**Problem details**
Beneath this task are records; print exactly the stretch of them from the line with "Ga2 In2 Mg1" through the line with "density 2.08 g/cm³;", both ends included.

**Information given**
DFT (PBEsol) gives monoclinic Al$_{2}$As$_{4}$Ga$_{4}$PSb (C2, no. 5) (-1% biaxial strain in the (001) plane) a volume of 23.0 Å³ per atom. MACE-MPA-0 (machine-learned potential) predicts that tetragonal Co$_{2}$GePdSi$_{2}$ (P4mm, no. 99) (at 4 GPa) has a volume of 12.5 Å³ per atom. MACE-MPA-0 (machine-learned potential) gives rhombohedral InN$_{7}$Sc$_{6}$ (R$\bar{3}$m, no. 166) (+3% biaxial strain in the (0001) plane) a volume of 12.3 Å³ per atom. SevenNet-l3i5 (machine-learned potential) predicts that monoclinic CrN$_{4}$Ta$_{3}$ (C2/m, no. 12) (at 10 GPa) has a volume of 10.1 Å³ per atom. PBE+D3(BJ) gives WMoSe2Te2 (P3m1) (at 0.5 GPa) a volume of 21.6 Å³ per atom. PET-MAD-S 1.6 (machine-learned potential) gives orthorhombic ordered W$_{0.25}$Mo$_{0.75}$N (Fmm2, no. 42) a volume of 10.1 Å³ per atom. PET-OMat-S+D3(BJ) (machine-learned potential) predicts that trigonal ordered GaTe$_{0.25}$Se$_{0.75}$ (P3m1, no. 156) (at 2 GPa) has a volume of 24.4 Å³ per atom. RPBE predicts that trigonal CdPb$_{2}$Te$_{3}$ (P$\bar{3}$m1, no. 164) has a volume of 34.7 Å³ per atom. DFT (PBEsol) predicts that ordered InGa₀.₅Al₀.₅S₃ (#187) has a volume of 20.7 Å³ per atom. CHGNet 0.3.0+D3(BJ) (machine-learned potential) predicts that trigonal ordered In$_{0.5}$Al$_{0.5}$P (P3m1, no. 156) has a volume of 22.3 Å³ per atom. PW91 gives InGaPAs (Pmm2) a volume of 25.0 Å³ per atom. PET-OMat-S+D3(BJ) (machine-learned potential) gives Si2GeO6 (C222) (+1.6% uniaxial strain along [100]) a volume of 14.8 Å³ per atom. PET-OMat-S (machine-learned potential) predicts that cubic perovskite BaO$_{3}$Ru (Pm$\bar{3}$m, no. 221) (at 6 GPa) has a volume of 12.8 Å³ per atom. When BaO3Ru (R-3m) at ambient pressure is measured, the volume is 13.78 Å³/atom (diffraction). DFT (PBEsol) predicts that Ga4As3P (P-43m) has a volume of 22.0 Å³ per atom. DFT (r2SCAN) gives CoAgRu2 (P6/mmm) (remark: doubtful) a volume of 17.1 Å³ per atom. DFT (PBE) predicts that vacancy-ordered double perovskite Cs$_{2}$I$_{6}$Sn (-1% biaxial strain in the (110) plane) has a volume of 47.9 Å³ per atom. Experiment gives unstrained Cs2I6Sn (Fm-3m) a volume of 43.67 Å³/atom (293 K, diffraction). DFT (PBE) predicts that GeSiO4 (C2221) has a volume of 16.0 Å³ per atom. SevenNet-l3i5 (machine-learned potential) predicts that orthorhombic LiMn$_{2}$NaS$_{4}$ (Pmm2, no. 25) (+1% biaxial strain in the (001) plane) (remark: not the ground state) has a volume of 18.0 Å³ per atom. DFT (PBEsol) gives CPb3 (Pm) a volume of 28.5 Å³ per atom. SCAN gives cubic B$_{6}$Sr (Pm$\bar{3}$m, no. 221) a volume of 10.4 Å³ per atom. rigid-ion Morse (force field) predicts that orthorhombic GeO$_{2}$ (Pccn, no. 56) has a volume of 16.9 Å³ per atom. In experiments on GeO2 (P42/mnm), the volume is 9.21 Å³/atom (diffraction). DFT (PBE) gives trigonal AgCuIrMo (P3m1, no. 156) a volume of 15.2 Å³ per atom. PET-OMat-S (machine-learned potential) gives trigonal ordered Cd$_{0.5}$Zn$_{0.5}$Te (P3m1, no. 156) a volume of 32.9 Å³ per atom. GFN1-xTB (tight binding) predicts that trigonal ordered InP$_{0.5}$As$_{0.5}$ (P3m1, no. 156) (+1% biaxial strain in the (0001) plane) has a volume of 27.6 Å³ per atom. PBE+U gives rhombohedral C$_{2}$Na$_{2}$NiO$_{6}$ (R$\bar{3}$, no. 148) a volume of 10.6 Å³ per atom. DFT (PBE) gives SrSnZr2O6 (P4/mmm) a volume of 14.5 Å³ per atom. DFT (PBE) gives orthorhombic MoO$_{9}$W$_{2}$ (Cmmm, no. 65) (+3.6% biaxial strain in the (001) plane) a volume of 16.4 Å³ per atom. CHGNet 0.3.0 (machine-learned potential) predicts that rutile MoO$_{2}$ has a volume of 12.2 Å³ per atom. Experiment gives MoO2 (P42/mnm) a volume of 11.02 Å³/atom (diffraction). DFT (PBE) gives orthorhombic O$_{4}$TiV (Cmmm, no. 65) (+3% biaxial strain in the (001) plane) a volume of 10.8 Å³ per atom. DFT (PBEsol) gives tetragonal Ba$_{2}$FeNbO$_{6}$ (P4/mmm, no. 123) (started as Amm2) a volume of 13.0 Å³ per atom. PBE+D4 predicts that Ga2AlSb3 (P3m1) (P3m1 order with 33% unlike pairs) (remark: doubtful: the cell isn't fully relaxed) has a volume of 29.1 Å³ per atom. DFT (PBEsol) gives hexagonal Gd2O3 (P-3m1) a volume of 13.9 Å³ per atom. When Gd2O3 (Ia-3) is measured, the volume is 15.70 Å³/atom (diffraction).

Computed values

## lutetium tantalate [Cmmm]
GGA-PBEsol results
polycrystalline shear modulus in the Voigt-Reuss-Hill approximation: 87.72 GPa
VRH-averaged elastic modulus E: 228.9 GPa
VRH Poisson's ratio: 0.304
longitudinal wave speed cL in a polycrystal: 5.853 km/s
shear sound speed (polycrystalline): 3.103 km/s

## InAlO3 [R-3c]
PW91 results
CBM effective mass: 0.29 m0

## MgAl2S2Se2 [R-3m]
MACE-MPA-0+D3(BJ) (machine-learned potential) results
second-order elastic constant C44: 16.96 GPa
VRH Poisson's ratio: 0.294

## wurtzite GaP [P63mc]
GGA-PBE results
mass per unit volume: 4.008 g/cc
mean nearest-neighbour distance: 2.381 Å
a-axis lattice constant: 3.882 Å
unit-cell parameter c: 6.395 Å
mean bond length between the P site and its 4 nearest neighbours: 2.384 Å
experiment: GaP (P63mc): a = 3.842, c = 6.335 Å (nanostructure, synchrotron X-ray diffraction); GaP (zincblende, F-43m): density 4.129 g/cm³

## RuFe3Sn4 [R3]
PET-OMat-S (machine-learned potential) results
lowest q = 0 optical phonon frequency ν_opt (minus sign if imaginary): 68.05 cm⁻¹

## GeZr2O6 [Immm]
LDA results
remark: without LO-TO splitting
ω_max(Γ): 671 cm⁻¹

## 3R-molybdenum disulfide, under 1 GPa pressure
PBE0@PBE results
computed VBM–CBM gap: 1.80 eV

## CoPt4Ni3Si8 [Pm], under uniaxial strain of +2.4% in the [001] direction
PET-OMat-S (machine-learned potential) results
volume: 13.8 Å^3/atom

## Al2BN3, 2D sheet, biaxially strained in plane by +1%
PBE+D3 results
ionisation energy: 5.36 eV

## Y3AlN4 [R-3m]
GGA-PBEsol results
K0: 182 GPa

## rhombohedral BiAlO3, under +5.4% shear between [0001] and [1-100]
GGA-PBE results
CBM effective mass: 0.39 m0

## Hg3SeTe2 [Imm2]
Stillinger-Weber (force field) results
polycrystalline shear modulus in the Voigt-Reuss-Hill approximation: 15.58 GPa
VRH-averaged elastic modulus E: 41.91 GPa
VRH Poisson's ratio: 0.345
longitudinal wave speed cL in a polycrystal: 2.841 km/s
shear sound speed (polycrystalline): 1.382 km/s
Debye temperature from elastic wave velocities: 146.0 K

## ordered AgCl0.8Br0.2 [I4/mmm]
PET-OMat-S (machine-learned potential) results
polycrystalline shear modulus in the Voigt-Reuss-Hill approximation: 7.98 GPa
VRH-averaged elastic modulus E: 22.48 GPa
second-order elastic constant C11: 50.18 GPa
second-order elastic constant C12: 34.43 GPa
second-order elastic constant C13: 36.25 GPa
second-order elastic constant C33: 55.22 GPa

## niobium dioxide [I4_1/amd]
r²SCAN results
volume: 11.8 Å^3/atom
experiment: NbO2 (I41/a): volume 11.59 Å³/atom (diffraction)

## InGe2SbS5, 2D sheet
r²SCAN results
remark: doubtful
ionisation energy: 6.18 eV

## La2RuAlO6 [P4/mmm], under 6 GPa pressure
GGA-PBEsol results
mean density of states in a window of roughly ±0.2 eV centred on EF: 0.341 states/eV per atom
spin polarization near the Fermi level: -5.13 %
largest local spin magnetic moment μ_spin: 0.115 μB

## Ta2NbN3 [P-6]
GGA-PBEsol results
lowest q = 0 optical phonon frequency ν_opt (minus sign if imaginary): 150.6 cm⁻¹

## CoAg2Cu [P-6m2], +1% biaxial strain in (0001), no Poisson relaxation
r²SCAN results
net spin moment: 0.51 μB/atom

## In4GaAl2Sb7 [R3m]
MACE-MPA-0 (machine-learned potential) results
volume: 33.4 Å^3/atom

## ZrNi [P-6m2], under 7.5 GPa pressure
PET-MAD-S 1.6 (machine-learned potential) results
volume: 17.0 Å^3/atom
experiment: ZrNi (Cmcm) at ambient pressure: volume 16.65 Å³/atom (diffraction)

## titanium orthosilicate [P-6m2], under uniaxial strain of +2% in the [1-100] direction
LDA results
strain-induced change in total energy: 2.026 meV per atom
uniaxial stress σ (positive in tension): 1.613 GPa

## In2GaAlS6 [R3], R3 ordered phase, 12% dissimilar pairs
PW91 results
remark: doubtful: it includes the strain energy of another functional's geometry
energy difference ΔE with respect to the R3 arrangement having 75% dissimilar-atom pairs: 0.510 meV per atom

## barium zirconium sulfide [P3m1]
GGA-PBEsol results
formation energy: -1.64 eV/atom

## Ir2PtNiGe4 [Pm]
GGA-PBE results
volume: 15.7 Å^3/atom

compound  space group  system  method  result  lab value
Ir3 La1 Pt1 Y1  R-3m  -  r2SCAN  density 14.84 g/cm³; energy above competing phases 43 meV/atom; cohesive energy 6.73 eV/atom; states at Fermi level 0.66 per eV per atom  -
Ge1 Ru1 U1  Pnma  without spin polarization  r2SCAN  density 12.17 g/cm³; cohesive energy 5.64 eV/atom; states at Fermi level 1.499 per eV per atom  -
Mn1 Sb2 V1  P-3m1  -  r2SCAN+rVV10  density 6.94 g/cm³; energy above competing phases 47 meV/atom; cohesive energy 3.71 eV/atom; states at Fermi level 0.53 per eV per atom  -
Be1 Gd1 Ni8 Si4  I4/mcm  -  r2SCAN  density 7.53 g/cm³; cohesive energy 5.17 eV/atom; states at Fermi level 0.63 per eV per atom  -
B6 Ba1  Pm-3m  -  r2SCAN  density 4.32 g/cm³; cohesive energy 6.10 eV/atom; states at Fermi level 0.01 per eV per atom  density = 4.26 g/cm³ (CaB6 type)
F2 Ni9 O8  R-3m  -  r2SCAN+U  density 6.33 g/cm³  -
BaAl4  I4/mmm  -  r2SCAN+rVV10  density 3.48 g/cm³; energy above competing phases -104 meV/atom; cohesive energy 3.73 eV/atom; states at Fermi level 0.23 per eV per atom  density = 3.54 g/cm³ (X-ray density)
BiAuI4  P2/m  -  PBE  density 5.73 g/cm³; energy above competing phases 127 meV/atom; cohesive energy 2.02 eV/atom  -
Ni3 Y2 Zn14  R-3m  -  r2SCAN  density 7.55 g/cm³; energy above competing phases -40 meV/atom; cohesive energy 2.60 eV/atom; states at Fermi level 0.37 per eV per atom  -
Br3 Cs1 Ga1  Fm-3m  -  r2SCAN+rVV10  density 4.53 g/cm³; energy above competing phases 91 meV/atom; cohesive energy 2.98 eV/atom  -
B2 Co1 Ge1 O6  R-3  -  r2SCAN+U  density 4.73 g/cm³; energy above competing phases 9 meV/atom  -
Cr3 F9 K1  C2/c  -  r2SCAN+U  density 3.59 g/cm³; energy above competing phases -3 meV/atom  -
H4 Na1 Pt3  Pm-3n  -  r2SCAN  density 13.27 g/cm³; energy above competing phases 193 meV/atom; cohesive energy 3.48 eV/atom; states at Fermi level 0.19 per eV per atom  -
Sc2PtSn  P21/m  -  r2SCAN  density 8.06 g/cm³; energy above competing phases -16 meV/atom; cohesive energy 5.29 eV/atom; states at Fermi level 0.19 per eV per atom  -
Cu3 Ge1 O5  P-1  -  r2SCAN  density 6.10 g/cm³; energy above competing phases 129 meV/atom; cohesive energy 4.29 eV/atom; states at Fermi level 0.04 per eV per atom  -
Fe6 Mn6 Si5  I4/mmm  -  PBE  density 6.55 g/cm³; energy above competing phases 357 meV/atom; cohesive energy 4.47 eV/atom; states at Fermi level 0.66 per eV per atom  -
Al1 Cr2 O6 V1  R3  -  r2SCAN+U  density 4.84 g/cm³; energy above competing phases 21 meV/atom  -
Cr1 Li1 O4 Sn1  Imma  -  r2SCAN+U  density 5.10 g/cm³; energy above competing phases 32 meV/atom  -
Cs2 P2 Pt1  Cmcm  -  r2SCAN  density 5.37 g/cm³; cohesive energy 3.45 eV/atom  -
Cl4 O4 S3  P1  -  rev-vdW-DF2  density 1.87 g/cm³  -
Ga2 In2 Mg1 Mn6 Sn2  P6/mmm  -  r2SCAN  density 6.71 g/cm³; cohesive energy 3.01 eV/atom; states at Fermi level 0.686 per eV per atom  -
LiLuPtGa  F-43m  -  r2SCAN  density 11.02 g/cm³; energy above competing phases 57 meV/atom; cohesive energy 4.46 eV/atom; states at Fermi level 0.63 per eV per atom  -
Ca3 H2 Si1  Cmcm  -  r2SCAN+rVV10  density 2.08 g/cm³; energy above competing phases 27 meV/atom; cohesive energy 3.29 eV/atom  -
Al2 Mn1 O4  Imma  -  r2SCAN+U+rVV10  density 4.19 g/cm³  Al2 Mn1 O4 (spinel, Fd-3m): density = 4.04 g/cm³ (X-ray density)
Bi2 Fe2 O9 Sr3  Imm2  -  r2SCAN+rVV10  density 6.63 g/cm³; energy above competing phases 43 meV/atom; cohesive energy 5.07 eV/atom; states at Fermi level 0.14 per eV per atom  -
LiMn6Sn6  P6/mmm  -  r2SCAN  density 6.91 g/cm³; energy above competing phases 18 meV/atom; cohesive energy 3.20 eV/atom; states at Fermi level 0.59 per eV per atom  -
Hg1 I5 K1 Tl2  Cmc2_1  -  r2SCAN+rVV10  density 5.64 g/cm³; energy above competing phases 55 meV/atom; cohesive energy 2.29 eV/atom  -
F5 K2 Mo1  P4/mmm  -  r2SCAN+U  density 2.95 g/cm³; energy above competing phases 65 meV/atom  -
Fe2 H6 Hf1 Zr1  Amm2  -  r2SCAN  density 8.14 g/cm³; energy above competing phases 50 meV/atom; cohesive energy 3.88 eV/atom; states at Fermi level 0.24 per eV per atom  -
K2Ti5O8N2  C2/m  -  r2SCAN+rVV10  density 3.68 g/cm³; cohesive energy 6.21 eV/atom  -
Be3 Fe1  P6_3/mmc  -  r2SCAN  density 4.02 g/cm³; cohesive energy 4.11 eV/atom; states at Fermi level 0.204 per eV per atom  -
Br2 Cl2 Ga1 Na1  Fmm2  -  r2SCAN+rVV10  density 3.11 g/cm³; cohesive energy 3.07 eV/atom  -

**Expected answer**
Ga2 In2 Mg1 Mn6 Sn2  P6/mmm  -  r2SCAN  density 6.71 g/cm³; cohesive energy 3.01 eV/atom; states at Fermi level 0.686 per eV per atom  -
LiLuPtGa  F-43m  -  r2SCAN  density 11.02 g/cm³; energy above competing phases 57 meV/atom; cohesive energy 4.46 eV/atom; states at Fermi level 0.63 per eV per atom  -
Ca3 H2 Si1  Cmcm  -  r2SCAN+rVV10  density 2.08 g/cm³; energy above competing phases 27 meV/atom; cohesive energy 3.29 eV/atom  -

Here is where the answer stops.